Workshop Participants

Jawaher Al Sudairy, Research Fellow, Evidence for Policy Design, Harvard University
“The State Within: The Burmese Community in Makkah”

Guy Burak, The Middle Eastern and Islamic Studies Librarian, Division of Libraries, New York University
“Mecca, Its Descriptions and Sovereignty in the Sixteenth-Century Indian Ocean: Jar Allah Ibn Fahd and His The Best of Joy of the Time for the Construction of Mecca by the Kings of the Ottoman Dynasty

Lale Can, Assistant Professor, History, City College of New York
“Central Asians in an “Exceptional” City?: The Politics of Imperial Citizenship in Ottoman Mecca”

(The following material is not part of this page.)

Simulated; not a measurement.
{"formula": "C7H7Br", "space_group": "P2_1", "property": "relaxed structure and formation energy", "method": {"name": "r²SCAN+rVV10", "program": "dft", "known_error": "On molecular and organic crystals with hydrogen in our tests, none with a Hubbard U, it put 14 formation energies 0.1 eV per atom below their measured enthalpies, and made volumes 5% too small, on average. Its competing phases and elements may have used any of our builds. Put on one zero, their energies agreed within 0.13 meV per atom in nine of ten, but about one magnetic run in fifty ended in another state."}, "notes": ["The hull is built from a list of measured and predicted phases of these elements, in the same method. Most of those were relaxed by a learned potential and then loosely by DFT, which in a few left the potential's cell as it was.", "The formation energy leaves out zero-point energy, which matters with so much hydrogen.", "The cohesive energy is relative to free atoms, and not to free molecules.", "An organic compound can lie far above the hull and still keep, since its bonds change only over high barriers.", "A label such as C1 counts that element's sites, in the structure's order.", "The formation energy is relative to graphite, H₂ molecules and solid Br₂.", "Our list of phases has no other structure of this formula, so none was compared.", "In a crystal of molecules, the gap in r²SCAN+rVV10 was typically 35 to 45% narrower than by G₀W₀ in our tests."], "values": {"formation_energy_eV_per_atom": -0.042, "energy_above_hull_meV_per_atom": 122, "cohesive_energy_eV_per_atom": 4.83, "band_gap_eV": 3.59, "gap_is_direct": false, "least_direct_gap_eV": 3.88, "density_g_per_cm3": 1.82, "volume_Å3_per_atom": 10.4, "magnetic_order": "none", "dimensions_of_bonding": 0, "is_polar": true, "nearest_neighbours_Å": {"C–H": 1.08, "C–C": 1.39, "C–Br": 2.01}, "neighbours": {"C1, C2, C3, C4 and C5": "1 H at 1.08 to 1.09 Å and 2 C at 1.39 to 1.40 Å (C–C–C 120°)", "C6": "3 C (1 at 1.39, 1 at 1.40 and 1 at 1.48 Å)", "C7": "2 H at 1.09 Å (110° apart), 1 C at 1.48 Å and 1 Br at 2.01 Å (C–C–Br 110°)", "H1, H2, H3, H4, H5, H6 and H7": "1 C at 1.08 to 1.09 Å", "Br": "1 C at 2.01 Å"}, "lowest_mixture_of_other_formulas": [{"formula": "CH4", "space_group": "I-43m", "share_of_atoms": 0.5, "formation_energy_eV_per_atom": -0.258, "structure_is_from": "the Materials Project"}, {"formula": "C", "share_of_atoms": 0.367}, {"formula": "HBr", "space_group": "Cmc2_1", "share_of_atoms": 0.133, "formation_energy_eV_per_atom": -0.264, "structure_is_from": "the Materials Project"}], "energy_above_that_mixture_meV_per_atom": 122}, "measured": ["Measured at 150 K: a = 4.592 Å, b = 7.737 Å, c = 9.507 Å and β = 94.21° (Nayak et al., CrystEngComm, 2010; COD 7238221). The relaxed volume is 7.4% smaller. In the measured cell, the relaxed fractional coordinates put every atom but H within 0.11 Å of its measured place, and every H within 0.29 Å. A measured place of H is often rough, above all where it was found with X-rays, which hardly see H and put it too near the atom that it is bonded to.", "Measured: volume 11.23 Å³/atom (150 K, diffraction)."], "structure": {"cell": {"a": 4.42, "b": 7.616, "c": 9.304, "beta": 95.1}, "sites": [["C", "2a", -0.0018, 0, 0.1764], ["C", "2a", 0.0285, 0.4705, 0.6778], ["C", "2a", 0.1369, 0.0729, 0.4254], ["C", "2a", 0.1891, 0.1313, 0.1336], ["C", "2a", 0.33, 0.2029, 0.3828], ["C", "2a", 0.3571, 0.2334, 0.2365], ["C", "2a", 0.4381, 0.8727, 0.8092], ["H", "2a", 0.113, 0.0521, 0.5392], ["H", "2a", 0.1334, 0.422, 0.9041], ["H", "2a", 0.1806, 0.3694, 0.6455], ["H", "2a", 0.2086, 0.1545, 0.0198], ["H", "2a", 0.2262, 0.883, 0.7409], ["H", "2a", 0.3939, 0.8631, 0.9221], ["H", "2a", 0.4628, 0.2813, 0.463], ["Br", "2a", 0.37, 0.6095, 0.2083]], "relaxed_in": "r²SCAN+rVV10", "before_relaxation": {"source": "a measured one from the Crystallography Open Database", "space_group": "P2_1", "cell": {"a": 4.592, "b": 7.737, "c": 9.507, "beta": 94.21}, "sites": [["C", "2a", 0.004, 0, 0.1739], ["C", "2a", 0.023, 0.466, 0.6872], ["C", "2a", 0.126, 0.0699, 0.4155], ["C", "2a", 0.192, 0.1312, 0.1359], ["C", "2a", 0.312, 0.1925, 0.3781], ["C", "2a", 0.3514, 0.2299, 0.2374], ["C", "2a", 0.45, 0.865, 0.806], ["H", "2a", 0.0956, 0.0536, 0.5113], ["H", "2a", 0.1038, 0.4358, 0.8959], ["H", "2a", 0.1399, 0.3737, 0.6603], ["H", "2a", 0.2119, 0.1533, 0.0398], ["H", "2a", 0.2665, 0.8597, 0.7468], ["H", "2a", 0.4061, 0.8456, 0.9041], ["H", "2a", 0.4189, 0.2552, 0.4491], ["Br", "2a", 0.3705, 0.5946, 0.2116]]}}, "notes_on_the_results": {"notes": ["DFT reaches this structure both by itself and after a learned potential has taken the relaxation's first steps. No distortion of lower symmetry was looked for, except any that an order of spins or orbitals brings, so the crystal may be unstable against one.", "Its volume ends 7% smaller than in the measured structure from which it began. The calculation leaves out thermal and zero-point expansion.", "The strongest bonds, judged by their lengths, form separate C₇H₇Br groups, and the shortest contact between those is H–H at 2.29 Å. Between atoms other than H it is C–Br at 3.40 Å.", "No moments survive from a start with parallel spins.", "The band gap is indirect, from the zone-boundary point k = (0.5, 0.5, 0) to the zone-boundary point k = (0, 0, 0.5). The least direct gap lies at the zone-boundary point k = (0.5, 0.5, 0). Here k is in the reciprocal axes of the conventional cell."]}, "run_times": {"relaxation_and_ground_state": ["The learned potential PET-MAD, first guess at the structure, which DFT may not use (30 atoms): 20 s on 4 vCPUs (AMD EPYC).", "r²SCAN+rVV10 single point, 2 runs (30 atoms, spin-polarised): 9 s (30 k-points) and 10 s (36 k-points) on 16 vCPUs (AMD EPYC).", "r²SCAN+rVV10 relaxation, 4 runs (30 atoms): from 8 s (24 k-points, 9 steps) to 21 s (30 k-points, 12 steps) on 16 vCPUs (AMD EPYC), summing to 53 s.", "r²SCAN+rVV10 single point with band energies, 2 runs (30 atoms, 45 k-points): 10 s (bands at 35 k-points) and 17 s (bands at 87 k-points) on 16 vCPUs (AMD EPYC).", "Together these used 28 vCPU-minutes."]}}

Teresita Cruz-del Rosario, Senior Research Fellow, Asia Research Institute, National University of Singapore
“Return to Mecca: Balik-Islam among Filipino Migrants in Southeast Asia”

Dadi Darmadi, Center for the Study of Islam and Society, Syarif Hidayatullah State Islamic University Jakarta
“State versus Private: Pilgrimage to Mecca as a Contested Space”

Hyeju (Janice) Jeong, Graduate Student, History, Duke University
“Home Away from Home: Community and Networks of Chinese-Muslim Political Exiles at Mecca (Hejaz) during the Cold War”

Mahmood Kooria, PhD Candidate, Institute for History, Leiden University
“Introducing a Meccan Version of Law: Networks of Shāfiʿī fuqahā in the Sixteenth Century”

Michael Christopher Low, Assistant Professor, History, Iowa State University
“Unfurling the Flag of Extraterritoriality: Foreign Muslims, Muslim Consular Agents, and the Evolution of the Capitulations in the Indian Ocean Hijaz”

Sebastian Maisel, Associate Professor of Arabic and Middle East Studies, Modern Languages, Area Studies, Grand Valley State University
“Private versus public service-provision and revenue-sharing for Hajj and Umrah”

Muhammad Arafat Mohamad, Postdoctoral Fellow, Department of Southeast Asian Studies, National University of Singapore
“Between a Rock and a Hard Place: Saudization, Belonging, and the Migration Dilemma of Mecca’s Diasporic Residents”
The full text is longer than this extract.